Tuesday, August 5, 2014

Parenting Gone Wrong

Disclaimer: I am fully aware of how judgmental I am being in posting these thoughts of mine. I also do not have children, nor do I know what it is like to raise them. That being said, I know what it is like to be a child and have a normal relationship with parents...

A colleague of mine was telling what he thought to be quite the hilarious tale of his oldest child yesterday during our staff meeting. To preface this story, he is actually a very smart kid and a great student. He is currently home for the summer, but taking a chemistry course online.

Friday's lesson plan included an online test review, but it coincidentally conflicted with the scheduling of Lollapalooza. I guess the child felt that he had a close enough relationship with his father (my colleague) to ask that he "cover for him" by logging into his account and participating in that day's class. There are so many things wrong with this situation, but let me start with what I found to be the most concerning... the father willingly did this for his son, no questions asked.
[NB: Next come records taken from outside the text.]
{"formula": "amorphous SiO2 with 4.1 OH per nm²", "case": "reaction O-H* + HfCl4 → O-HfCl3* + HCl at a full inhibitor layer of CF3COOH (bound by CF3COOH + OH* → C2O2F3* + H2O; 3.4 per nm²), 1.45 nm² cell", "xc": "ωB97M-V//r2SCAN+rVV10", "remark": "not checked against measurements; one patch of a glass that a learned potential made; the slab has a lower form", "apparent barrier (transition state vs. separated reactants) [eV]": 0.48, "activation energy from the adsorbed state [eV]": 1.27, "transition-state destabilization by the inhibitor (positive if raised), inhibited minus uninhibited surface at their respective best sites [eV]": 1.20, "reaction energy before product desorption, relative to the separated reactants [eV]": 0.39, "overall reaction energy, separated reactants to separated products [eV]": 0.41}
{"formula": "dissociation of gaseous ZnCl(NSi2H6)⁻ into ZnCl⁻ and NSi2H6", "xc": "ωB97M-V//ωB97X-D3(BJ)", "remark": "not checked against measurements", "D(0 K) [eV]": 2.74}
{"formula": "an O vacancy near the interface of Hf0.5Zr0.5O2/SiO2 on Si(001)", "case": "0.4 Å into the amorphous SiO2 from interface 3, the second interface of SiO2 with Hf0.5Zr0.5O2, at a site bonded to 1 Hf + 1 Si + 1 Zr", "xc": "HSE", "remark": "one site in one model; this method missed its lab check", "one third of the trace of the 91Zr hyperfine tensor A, atom with the most spin, charge state +1 [MHz]": -130.3}
{"formula": "Al-doped rutile TiO2 with 1 Al replacing Ti and 1 interstitial H per 8 formula units", "case": "most stable configuration considered, (110) epilayer with -2% biaxial strain, P1 symmetry, undistorted rutile axes ordered so that a ≤ b", "xc": "DFT-LDA", "remark": "not checked against measurements; the cell is polar, so this may be a frozen ferroelectric's response; undoped rutile TiO2 comes out much too soft; includes local shifts around the defects", "point-charge polarization with formal ionic charges [μC/cm²]": 11.8}
{"formula": "a-Ga-Zn-O (cation ratio Ga:Zn = 1:5)", "case": "Zn atom (neighbours O at 1.96, 1.99, 2.00 and 2.01 Å; nearest metal Zn at 2.80 Å; 3.87 Å from the defect) at an O vacancy (charge +1; the missing O was bonded to 4 Zn; nearest metals Zn at 1.5 Å, Zn at 2.0 Å, Zn at 2.0 Å, Zn at 2.9 Å and Zn at 3.5 Å)", "xc": "HSE06 on r2SCAN geometries", "remark": "not checked against measurements; a learned potential made the glass; the isotropic part lacks core polarization; this form is never the stable one in HSE06", "⁶⁷Zn isotropic hyperfine parameter A_iso [MHz]": 6.1, "smallest-magnitude ⁶⁷Zn A-tensor principal component [MHz]": 5.7, "intermediate-magnitude ⁶⁷Zn A-tensor principal component [MHz]": 6.2, "⁶⁷Zn hyperfine principal value (largest in magnitude) [MHz]": 6.2}
{"formula": "Ir in place of one Ti atom 1.8 Å below the Si-terminated C54-TiSi2(111) surface", "case": "axes a < b < c", "xc": "rev-vdW-DF2", "remark": "this method missed its lab check on pure metals; the clean surface is partly reconstructed", "E_sub (Ir replacing Ti, solid Ir and Ti as references) [eV]": 0.84, "E_seg (vs. equivalent site 4.7 Å deep, negative when this site is preferred) [eV]": -0.18}
{"formula": "zinc-blende gallium monoarsenide", "case": "Pd interstitial defect, Δμi = 0 for all elements, relative to the elemental phases", "xc": "rev-vdW-DF2 with HSE06 band edges", "remark": "a lower state may be missing; not checked against measurements", "defect formation energy E^f for a mid-gap Fermi level [eV]": 1.36, "favored charge state for the Fermi level at the gap center [e]": 0.00}
{"formula": "Si-site In complexed with H in the vicinity of the Si(001)–SiO2 interface", "case": "3.6 Å deep in Si, measured from interface 1", "xc": "HSE", "remark": "one site in one model; not checked against measurements", "passivation energy relative to H2 molecules (negative if exothermic) with the Fermi level at Si midgap [eV]": 0.19}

[transition-state theory on r²SCAN+rVV10] amorphous SiO2 with 4.1 OH per nm², reaction O-[C6H12BO2]* + MoCl5 → O-MoCl4* + [C6H12BO2]Cl at a full inhibitor layer of pinacolborane (bound by HBpin + H* → BC6H12O2* + H2; 2.8 per nm²), 1.45 nm² cell, gas at 10 Pa (remark: not checked against measurements; one patch of a glass that a learned potential made; the reference layer relaxed to a lower form; the slab has a lower form; with estimated vibrations): Arrhenius activation energy of the reaction from the adsorbed state at 400 °C = 2.06 eV, log10 A (s⁻¹), reaction from the adsorbed state, 400 °C = 12.2, log10 of the rate constant from the adsorbed state in s⁻¹ at 400 °C = -3.2, log10 of the rate constant of the reverse reaction in s⁻¹ at 400 °C = 7.2, decadic logarithm of the reaction probability per incident molecule at 400 °C = -16.2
formula & space group & case & functional & remark & result \\
\hline
monoclinic HfO$_{2}$ & - & nitrogen atom occupying an oxygen lattice site paired with a nitrogen atom occupying an oxygen lattice site (N$_{O}$–N$_{O}$) & HSE06 hybrid DFT & N_O–N_O(+6) may not be converged & pairing energy (N$_{O}$ (q = +2) + N$_{O}$ (q = +4) -> (N$_{O}$-N$_{O}$) (q = +6), positive if bound) 1.48 eV \\
orthorhombic Ag$_{3}$(NO$_{3}$)$_{2}$(N$_{3}$) & Cmc2$_{1}$ & (010)-oriented surface, top layer N, then NO$_{4}$, from the bulk band edges & r2SCAN meta-GGA & - & ionization potential 6.0 eV \\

Formula & Symmetry & Case & Theory & Remark & Result \\
\hline
strontium monoaluminate (SrAl2O4) & #5 & - & r²SCAN & - & density 3.54 g/cc; E_compound − E_competing phases 14 meV/atom; cohesion energy 6.21 eV per atom \\
AcN3Zr2 & #71 & - & r²SCAN & - & Wulff shape elongation 1.09; flatness of the Wulff polyhedron 1.19; relative area of the most exposed facet family in the Wulff construction 22 %; area-weighted mean surface energy from the Wulff construction 1.40 J/m2; formation energy ΔE_f for a 5 nm crystallite -1.523 eV per atom; sphericity Ψ of the equilibrium particle shape 0.92 \\
copper strontium tin selenide (SrCu2SnSe4) & #40 & (011)-oriented surface & r²SCAN & may be polar & surface energy σ 0.4 J/m2 \\
CaLu2ZrSeS5 & P1 & - & r2SCAN+rVV10 & - & V/N 24 Å^3/atom \\
Nb3VO4 & Pm-3n & - & r²SCAN & - & calculated band gap 0.0 eV \\
In8Pd21V3 & #225 & - & r²SCAN & - & V/N 16 Å^3/atom \\
AsCu12Se5 & #1 & - & GGA-PBEsol & - & V/N 16 Å^3/atom \\
La3O7Rh2 & #36 & - & r²SCAN & the magnetic order is undecided & site magnetic moment (max.) 0.38 μB; J_s 0.07 T; unsigned degree of spin polarisation at E_F 100 %; lowest energy among non-FM spin configurations, referenced to FM 0.0 meV per magnetic atom \\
{"formula": "a-InGaZnO4", "case": "Ga atom (with a share of the trapped electrons; neighbours O at 1.87, 1.93, 1.97 and 2.28 Å; nearest metal Ga at 2.51 Å; 1.59 Å from the defect) at an O vacancy (charge 0; the missing O was bonded to 1 In and 2 Ga; nearest metals Ga at 1.6 Å, Ga at 1.8 Å, In at 2.3 Å, Zn at 2.9 Å and Zn at 3.0 Å)", "xc": "r2SCAN meta-GGA", "remark": "a learned potential made the glass", "defect-induced increase in the s-electron population of the atom's sphere": 0.07}
{"formula": "In-Ga-Zn oxide (amorphous, 3:2:1 metal atomic ratio)", "case": "In atom (with a share of the trapped electrons; neighbours O at 2.10, 2.16, 2.22 and 2.31 Å; nearest metal In at 2.82 Å; 5.3 Å from the defect) at interstitial H (charge -1; as a hydroxyl; nearest metals In at 2.6 Å, In at 2.7 Å, In at 2.9 Å, In at 2.9 Å and Ga at 3.2 Å)", "xc": "r2SCAN meta-GGA", "remark": "a learned potential made the glass; it may ionize in a larger cell; metals trap two of the electrons, and in HSE06 such forms are almost never as stable as charge +1", "defect-induced increase in the s-electron population of the atom's sphere": 0.09}
{"formula": "In-Ga-Zn oxide (amorphous, 5:1:6 metal atomic ratio)", "case": "In atom (with a share of the trapped electrons; neighbours O at 2.06, 2.25 and 2.33 Å; nearest metal In at 2.88 Å; 3.65 Å from the defect) at interstitial H (charge -1; as a hydroxyl; nearest metals Zn at 2.4 Å, Zn at 2.5 Å, In at 2.7 Å, Zn at 2.9 Å and Zn at 3.3 Å)", "xc": "r2SCAN meta-GGA", "remark": "a learned potential made the glass; it may ionize in a larger cell; metals trap two of the electrons, and in HSE06 such forms are almost never as stable as charge +1", "defect-induced increase in the s-electron population of the atom's sphere": 0.27}
{"formula": "amorphous In-Ga oxide (In:Ga = 1:1)", "case": "In atom (with a share of the trapped electrons; neighbours O at 2.15 and 2.26 Å; nearest metal Ga at 2.87 Å; 3.63 Å from the defect) at an O vacancy holding one H (charge -1; as H on metal; the missing O was bonded to 3 In; nearest metals In at 1.6 Å, In at 2.1 Å, Ga at 3.1 Å, In at 3.5 Å and In at 3.6 Å)", "xc": "r2SCAN meta-GGA", "remark": "a learned potential made the glass; it may ionize in a larger cell; metals trap two of the electrons, and in HSE06 such forms are almost never as stable as charge +1", "defect-induced increase in the s-electron population of the atom's sphere": 0.40}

Let me reiterate that I am not a parent, and I am certainly in no position to be providing parenting advice, but if my child ever finds it acceptable to come to me, ask me to take one of their college classes for them while they go to an all-day music festival and expects a simple, "OK!" in response? They are out of their fucking minds.

I was not alone in finding this to be wildly inappropriate. More specifically, the other parents in the room were completely taken aback that this took place and - even more so - that the father was telling the story as if he were proud of what he had done. He proceeded to dig himself into an even deeper hole when he mentioned the professor actually "called on him" to explain one of the answers from the test, only to not respond and then later apologize to the professor for the computer freezing - which it obviously did not. So let's see... Impersonating a college student, check. Lying to a professor while impersonating a college student, check. Being completely controlled by your 18 year old son, check.

Our boss was pretty vocal in his disapproval towards what had taken place - he even went as far to survey the room to garner all collective thoughts on the matter. The response was more or less unanimous - WHAT WERE YOU THINKING!?! 

Clearly he wasn't... Still making light of the situation, despite the parents explaining things to the contrary, my colleague remains oblivious to the fact that what he did was wrong. I spoke up and said, "I would have never even considered asking my parents to do something like that. And if I would have, they probably would have grounded me for having the audacity to think it was even a possibility."  And that's a fact...

I could not help but think what these actions are teaching my colleague's kid? I get that he's a good student, but that doesn't excuse the inappropriate series of events. He's an adult at this point, he either skips the class or figures something else out. Being an adult means taking responsibility for yourself and your obligations. The end result should have never been, oh I will ask my dad to do this for me... Something has gone horribly wrong if this is what parenting now looks like!